1.3 Project closeout and the Project Capability Maturity Model

The Capability Maturity Model was originally developed to assist in the development of software, but has evolved to become a useful tool in describing the overall capability of an organisation in terms of project management systems and processes. Five levels are used:

Level 1 – Initial ad hoc systems and processes, with success largely dependent on the efforts of capable individuals, but if they leave there is no inbuilt continuity and as a consequence the business could collapse because there is not replication or repeatability of what is done.
Level 2 – Repeatable Some systems and processes are documented, which enables successful activities to be repeated, as long as they are similar to past activities.
Level 3 – Defined Standard processes are in place for documenting procedures and management systems with processes widely integrated into the decision-making processes of the organisation.
Level 4 – Managed Decisions are made using formal management processes. This includes resource and decision planning, context setting, risk identification and management and monitoring of outcomes for feedback.
Level 5 – Optimised Continuous improvement is possible due to the capture of quantitative information and feedback from decision implementation. New ideas and technologies can be trialed and risk associated with doing new things managed. Review processes provide information that is used to improve current systems and processes.

Using the Capability Maturity Model as the framework, Von Zedwitz (von Zedtwitz, 2002) proposed that organisations at different levels of project management maturity also display different levels of maturity in the project closeout process. Von Zedwitz’s description of what is in place in organisations at different levels of organisational maturity in terms of project closeout maturity is summarised in the table below.

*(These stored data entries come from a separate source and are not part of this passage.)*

{"formula": "Ga2Zn3La3", "sg": "No. 63", "xc": "ML-DFT (r2SCAN)", "E_form [eV atom⁻¹]": -0.5}
{"formula": "silver containing dissolved hydrogen at 600 kelvin", "xc": "ML-DFT (r2SCAN)", "Gibbs free energy of grain boundary segregation [eV]": 0.0}
{"formula": "amorphous Si62Ba29B9 oxide", "xc": "ML-r²SCAN+rVV10", "remark": "a learned potential made the glass", "density [g/cm^3]": 3.4}
{"formula": "In4ScCa3", "sg": "No. 123", "case": "In interstitial migration, path: the easiest", "xc": "ML-r²SCAN on a learned potential's paths", "migration barrier [eV]": 0.3}
{"formula": "V3S", "sg": "No. 133", "case": "(110)-oriented surface", "xc": "ML-DFT (r2SCAN)", "work function Φ [eV]": 3.6}
{"formula": "InxAl1−xP (x = 0.0625)/InxGa1−xP (x = 0.25) heterojunction on GaP0.75Sb0.25(001)", "xc": "ML-HSE06 with spin–orbit coupling", "remark": "this method failed a lab check", "conduction band offset Ec(In0.25Ga0.75P) − Ec(In0.0625Al0.9375P) [eV]": 0.5}
{"formula": "Sn4Cu3IrZn2", "sg": "No. 115", "xc": "ML-DFT (r2SCAN)", "plasma frequency [eV]": 5.7}
{"formula": "Mn2Ti3Ge3", "sg": "No. 193", "xc": "ML-DFT (r2SCAN)", "E_form [eV atom⁻¹]": -0.5}
{"formula": "In0.9375Ga0.0625As/In0.625Ga0.375As on InAs0.4375P0.5625(001)", "xc": "ML-HSE06 with spin–orbit coupling", "remark": "this method failed a lab check", "valence band offset Ev(In0.9375Ga0.0625As) − Ev(In0.625Ga0.375As) [eV]": 0.0}
{"formula": "InxGa1−xP (x = 0.9375)/InP heterojunction on InP(001)", "xc": "ML-HSE06 with spin–orbit coupling", "remark": "this method failed a lab check", "conduction band offset Ec(InP) − Ec(In0.9375Ga0.0625P) [eV]": 0.0}
{"formula": "RuCo3Lu2", "sg": "No. 194", "xc": "ML-DFT (r2SCAN)", "estimated band-gap energy [eV]": 0.0}
{"formula": "TlLiB2Cl8", "sg": "No. 148", "xc": "ML-r²SCAN+rVV10", "hole eff. mass [m0]": 5}
{"formula": "interface between VSi2 and AlP(001)", "xc": "ML-DFT (r2SCAN)", "specific interface energy γi [J/m²]": 1.8}
{"formula": "amorphous Si0.49La0.36Ta0.15O1.895", "xc": "an ML model of a learned potential", "density [g/cm^3]": 4.7}
{"formula": "Os5TiSi", "sg": "No. 123", "case": "(113)-oriented surface", "xc": "ML-DFT (r2SCAN)", "specific surface energy [J/m²]": 2.6}
{"formula": "In3AlSb4", "sg": "I-42m", "case": "(100) surface", "xc": "ML-r²SCAN+rVV10", "ionisation energy [eV]": 4.8}
{"formula": "AlBO3", "sg": "P6322", "xc": "ML-DFT (r2SCAN)", "compression modulus [GPa]": 237}
{"formula": "SrGa2SiO6", "sg": "P21/c", "xc": "ML-DFT (r2SCAN)", "shear modulus G [GPa]": 43}
{"formula": "In4As3P", "sg": "No. 215", "case": "Zn substituting for In", "xc": "ML-DD-RSH-CAM", "remark": "further charges may be stable", "(0/-) defect level above the top of the valence band [eV]": 0.0}
{"formula": "amorphous SiYTiOxNy (Si:Y:Ti = 68:30:2, O:N = 86:14)", "xc": "ML-DFT (r2SCAN)", "remark": "a learned potential made the glass", "form. energy [eV atom⁻¹]": -2.9}
{"formula": "AlAgSiSe4", "sg": "No. 82", "case": "at 300 K", "xc": "ML-r²SCAN+rVV10", "lattice contribution to thermal conductivity in the isotopically pure limit [W/mK]": 2.1}
{"formula": "PtRh3H", "sg": "No. 221", "xc": "ML-DFT (r2SCAN)", "compression modulus [GPa]": 262}
{"formula": "CrP2 on InAlP2(110)", "xc": "ML-r²SCAN with HSE06 band edges", "remark": "this method failed a lab check", "n-type SBH [eV]": 1.0}
{"formula": "SnFe2Pa", "sg": "No. 194", "xc": "ML-DFT (LDA)", "shear modulus G [GPa]": 51}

Table 1.1: Typical support in place for project closeout in organisations at different levels of organisational maturity

Maturity of Post-Project Review Processes (PPRs) Description of what’s in place for organisations at different maturity levels
Level 5 - Optimised Organisation-wide post-project review
Consistent inter-project learning
Proactive review of PPR processes
Level 4 - Managed PPR goals quantified and measurable
Corrective action can be taken
Quality of transferable knowledge predictable
Level 3 - Defined PPR processes standardised
Establishment of sound and consistent review criteria
PPR responsibility assigned to a unit
Level 2 - Repeatable Establishment of PPR policies
Introduction of sound review practices
Based on experience with similar reviews
Level 1 - Initial Ad hoc PPR
Reaction-driven reviews
Based on capabilities of project individuals

Note that it is estimated that less than 10 per cent of organisations around the world have achieved Level 5 maturity.

1.2.1 The Project Capability Maturity Model and research projects in general

Just like products, organisations and industries, projects go through a similar lifecycle profile: that of definition, planning, execution, delivery and closeout.

Thinking about projects in terms of their lifecycle and understanding the different skills and capabilities that are required at each stage can greatly assist research managers in delivering successful projects at the same time as using available resources to their greatest advantage.

A skilled project manager will understand that the capabilities required to initiate a project are different to those required to manage project implementation, and are often not found in the same person. Equally, giving someone responsibility for detailed quality control checking and the processes required for project closeout when they prefer to initiate and plan is unlikely to excite them. On the other hand, they are likely to be interested in the lessons learned from completed projects and how they can be applied to new projects and the initiation of new projects.

Understanding the work preferences of a research team in the context of the project lifecycle and the different phases of a project therefore provides a powerful combination of information that can be exploited not only for project implementation success, but also to create project teamwork satisfaction.